The taking of fixtures by a mortgagor after a foreclosure sale but during the foreclosure redemption period is not larceny, according to the Michigan Supreme Court’s decision in People v. March, No. 151342
. It does not constitute trespassory taking because the mortgagor retains both legal title and the exclusive right of possession until legal title has passed to the foreclosure-sale purchaser.
The defendant was charged with committing larceny for removing fixtures from his home after it had been sold in the sheriff’s sale. Because taking the ‘property of another,’ is an element of common law larceny, the charge hinged on whether the defendant took his own property or the ‘property of another.’ The trial court ruled that the defendant did not commit larceny because he had the right to possess the property and the fixtures intentionally annexed to it during the redemption period.
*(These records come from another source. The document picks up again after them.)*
| Cl 101 | 3.96 | −154.521 | −150.716 | −3.804 |  |
| Li 37 | 3.98 | −47.234 | −42.989 | −4.245 |  |
| K 116 | 3.98 | −87.496 | −83.117 | −4.380 |  |
| Li 36 | 3.99 | −47.175 | −42.849 | −4.327 |  |
| Li 35 | 3.99 | −47.280 | −42.939 | −4.341 |  |
| Cl 102 | 4.02 | −154.482 | −150.689 | −3.793 |  |
| Na 47 | 4.02 | −54.789 | −50.876 | −3.913 |  |
| Cl 104 | 4.03 | −154.605 | −150.701 | −3.904 |  |
| Cl 105 | 4.06 | −154.650 | −150.761 | −3.889 |  |
| Cl 106 | 4.07 | −154.802 | −150.893 | −3.910 |  |
| Cu 124 | 4.10 | −64.250 | −60.136 | −4.113 |  |
| Cl 107 | 4.11 | −154.651 | −151.148 | −3.503 |  |
| Cl 108 | 4.14 | −154.495 | −150.601 | −3.894 |  |
| Cl 109 | 4.15 | −154.551 | −150.668 | −3.883 |  |
| Li 38 | 4.15 | −47.156 | −42.950 | −4.206 |  |
| Cl 110 | 4.19 | −155.012 | −151.203 | −3.809 |  |
| Cl 111 | 4.28 | −154.633 | −150.886 | −3.746 |  |
| Na 48 | 4.33 | −55.238 | −50.684 | −4.554 |  |
| Cl 112 | 4.76 | −154.248 | −150.316 | −3.931 |  |

The 64 inner atoms' mean shift is −4.427 eV, with a scatter of 0.187 about a slope that, if it went on, would drop 0.56 eV from the middle to a side.

No band edges are taken from this face, since its two sides differ, and its middle holds a field of about 0.1 V/Å, in a slab 9 Å thick. Its own highest filled level lies 3.52 and 4.29 eV under the vacuum below and above.

### Wall times

VASP, r²SCAN+rVV10: the crystal of 64 atoms on a 3×3×2 mesh took 25 minutes on a machine with 16 CPU cores. VASP, HSE06 and r²SCAN+rVV10 together: the crystal of 64 atoms on a 2×2×1 mesh took 32 minutes on a machine with 60 CPU cores. VASP, HSE06 and r²SCAN+rVV10 together: the thin slab of 64 atoms on a 2×1×1 mesh took 55 minutes on half of a machine with 60 CPU cores.

### Result

On (001), the lowest of the faces that give band edges in DFT, the ionisation energy is 5.35 ± 0.17 eV and the electron affinity 1.41 ± 0.17 eV in the HSE06-shifted levels, with a gap of 3.94 eV. These are the means of its two unlike sides. The error in eV is 0.071 for the inner cores' scatter, 0.118 for the field inside, 0.028 for the last step of the relaxation, 0.014 for the mesh and 0.100 for the hybrid's shift, which combine as √(0.071² + 0.118² + 0.028² + 0.014² + 0.100²) = 0.173, and leaves out the functional's own. In r²SCAN+rVV10 they are 4.18 and 1.68 eV, which shows how much the functional matters. In the HSE06-shifted levels they are 5.85 and 1.91 eV on (010).

By the Schottky–Mott rule, which ignores the interface's own states, the barrier for electrons from Al is 2.73 eV, and that for holes from Pt is none. Water's redox levels weren't simulated, so nothing is claimed about splitting it.

### Limits

The faces are clean and in vacuum. Water, adsorbates or another termination add dipoles, which would move these levels. Spin–orbit coupling is left out, and would move an edge that lies on a heavy element. (102) gives no band edges, since its two sides differ, and its middle holds a field of about 0.09 V/Å, in a slab 9 Å thick. No other ordering gave band edges, so these are for F2-210 alone.
DAV:  10    -0.405554050749E+03   -0.87020E-07   -0.59468E-06  4760   0.122E-02
   1 F= -.40555405E+03 E0= -.40555405E+03  d E =-.234990E-15  mag=     2.0000
  in kB      13.05295    12.87044    12.28799     0.21770     0.08502    -0.47441
  largest force 146.8 meV/Å
point 23
DAV:   8    -0.405554807025E+03   -0.44826E-06   -0.79152E-06  4744   0.171E-02
   1 F= -.40555481E+03 E0= -.40555481E+03  d E =-.119376E-16  mag=     2.0000
  in kB      12.28670    12.49706    12.63831    -0.33831     0.10038    -0.15680
  largest force 40.8 meV/Å
point 24
DAV:  10    -0.405555158973E+03    0.88521E-06   -0.58951E-06  4632   0.114E-02
   1 F= -.40555516E+03 E0= -.40555516E+03  d E =-.422616E-66  mag=     2.0000
  in kB      12.47898    12.40511    12.55475    -0.41208     0.03916     0.08500
  largest force 86.2 meV/Å
point 25
DAV:   9    -0.405555460080E+03   -0.98714E-06   -0.74232E-06  4768   0.146E-02
   1 F= -.40555546E+03 E0= -.40555546E+03  d E =-.370366E-17  mag=     2.0000
  in kB      12.72136    12.58845    12.46297    -0.17256    -0.03145    -0.09429
  largest force 21.5 meV/Å
point 26
DAV:   7    -0.405555527945E+03   -0.79500E-06   -0.80666E-06  4704   0.143E-02
   1 F= -.40555553E+03 E0= -.40555553E+03  d E =-.814525E-17  mag=     2.0000
  in kB      12.71938    12.55690    12.44297    -0.08352     0.02450    -0.12241
  largest force 32.0 meV/Å
point 27
DAV:   7    -0.405555499560E+03   -0.48767E-06   -0.33055E-06  3520   0.104E-02
   1 F= -.40555550E+03 E0= -.40555550E+03  d E =-.103344E-16  mag=     2.0000
  in kB      12.54058    12.48821    12.44519    -0.15580     0.03482    -0.15184
  largest force 8.7 meV/Å
```

The last point's cell, positions and forces are:

```
  volume of cell :      348.15
      direct lattice vectors                 reciprocal lattice vectors
     7.039658386  0.004217536 -0.012884498     0.142128461 -0.070691830  0.018445978
     3.147636217  6.324266623 -0.015976957    -0.000180983  0.158092102 -0.047134360
     0.144779641  2.331160686  7.818328037     0.000233856  0.000206566  0.127838663

 POSITION                                       TOTAL-FORCE (eV/Angst)
 -----------------------------------------------------------------------------------
      2.10640      0.97559      1.43400         0.000131     -0.000213      0.000073
      6.65969      1.20467      0.74959         0.000252     -0.000575      0.000461
      7.38948      8.58417      7.70792        -0.000097      0.000072     -0.000081
      6.60208      7.72115      5.19507        -0.003418      0.001560      0.001487
      5.22114      4.64050      1.01207        -0.000524      0.000609      0.000214
      2.21852      3.40674      4.31750        -0.000110     -0.003329      0.002105
      1.62270      2.51679      6.72372         0.000674      0.000663     -0.001479
      5.89702      2.60581      5.58222        -0.000158     -0.002239      0.002391
      8.87929      6.17389      4.87741        -0.000613      0.000728      0.000531
      2.71191      7.19303      7.47858        -0.000900      0.000636     -0.000623
      7.51990      6.57479      2.58105        -0.000130      0.000126      0.000101
      3.57937      4.76887      6.32639        -0.005998     -0.006184      0.000773
      5.98313      2.51300      3.01989         0.000854     -0.000755     -0.001306
      4.25722      2.38644      0.99508        -0.000535      0.000442     -0.000940
      6.73646      4.67489      4.32619         0.003911      0.001541      0.001561
      4.54065      5.47416      6.12996         0.006252      0.005342     -0.000541
      7.24073      5.84222      7.17083         0.001935      0.001405     -0.000131
      3.05568      5.40541      2.42843         0.000882      0.000251     -0.000782
      7.82602      3.90604      1.91161         0.000284     -0.000270     -0.000109
      5.45691      3.55748      4.23868        -0.005301      0.001067     -0.000739
      1.84904      1.94090      5.16403         0.006401     -0.000266     -0.001354
      3.73399      0.84375      1.19733        -0.000808      0.000485     -0.000818
      6.33424      3.08080      1.06745         0.000913      0.000523     -0.002624
      3.76511      5.89495      0.69747        -0.000079      0.000125      0.001873
      8.51463      4.95123      3.36021        -0.001247      0.000140     -0.000153
      8.22480      7.19113      6.28337        -0.002569     -0.001882      0.000107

The court of appeals disagreed, explaining that the foreclosure-sale purchaser was also an owner of the property because he had an interest in the property and his consent was not sought before the fixtures were taken.
On appeal, the Supreme Court emphasized the distinction between a legal title and an equitable title. According to the court, the foreclosure-sale purchaser’s interest in the property was an equitable title which is not a possessory right. This interest would need to ripen into legal title at the end of the six-month redemption period before ownership could pass from the mortgagor to the foreclosure-sale purchaser. Thus, the foreclosure-sale purchaser was not an owner of the property as at the time when the defendant removed the fixtures and his consent was not needed. Accordingly, the Supreme Court reversed the court of appeals and reinstated the dismissal of charges entered by the trial court.